The target system C_BR advertises reachability to a set of networks as set of prefixes it directly connects to, due to its location in the network one of the advertised prefixes will covers the target system address.  Filter based Forwarding on the other-hand could be done via the management channel (static route, OpenFlow, etc.), or via the control-plane protocols. If forwarding action taken into the default (global) FIB, IP traffic received on any interface that matches the inserted route (i.e, the destinations is target system) would be re-designated and sent to Services Cluster .  Forwarding based selection and redirection applies more constrains on the selection rules.

Utilizing multiple FIB contexts and assignment to one or many inter-AS interfaces, allows limiting the redirection of traffic to that received on a limited specific set of inter-AS interface.

Forwarding based selection prohibits the use of source IP, L4 protocol or other L4 information as selection criteria.  In Addition, it limits the granularity of action taken to only: redirection or discard of selected traffic. Rate-limiting, shaping, QoS re-classification are not commonly available options across router vendors and products.

The main benefit of this method are:

  • Ability to use basic management and/or simple control-protocols to insert a route (e.g.
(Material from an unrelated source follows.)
formula	system	method	remark	mean phonon-defect scattering rate τ⁻¹ at 0.5 THz from the force-constant perturbation VK alone [ns⁻¹]	mean phonon-defect scattering rate τ⁻¹ at 1 THz from the force-constant perturbation VK alone [ns⁻¹]	mean phonon-defect scattering rate τ⁻¹ at 1.5 THz from the force-constant perturbation VK alone [ns⁻¹]	mean phonon-defect scattering rate τ⁻¹ at 2 THz from the force-constant perturbation VK alone [ns⁻¹]	mean phonon-defect scattering rate τ⁻¹ at 3 THz from the force-constant perturbation VK alone [ns⁻¹]	mean phonon-defect scattering rate τ⁻¹ at 4 THz from the force-constant perturbation VK alone [ns⁻¹]
zinc blende aluminum arsenide	Li_Al, charge -2, no free-carrier scattering, 1e20 defects/cm³	HSE06 (partly with r2SCAN force constants) + T-matrix and Boltzmann transport	the same calculation in r2SCAN missed its lab check on dopants that give free carriers; the defect's scattering is probably a little low; the change in the bonds probably reaches beyond the atoms calculated	0.024	0.44	3.4	37	79	69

Static, ISIS)
  • High scalability 100,000’s (modern high-end routers supports large FIB holding a few million routes)
  • Little if any performance impact at scale – routers are designed to perform LPM [Longest Prefix Match] lookup efficiently.

For this Solution Architecture specification, the Forwarding-based selection is recommended, the main criteria’s to making this decision are:

  • Traffic selection based on destination address only.
  • No performance degradation at scale.
  • No need for specialized protocol to install re-direction action.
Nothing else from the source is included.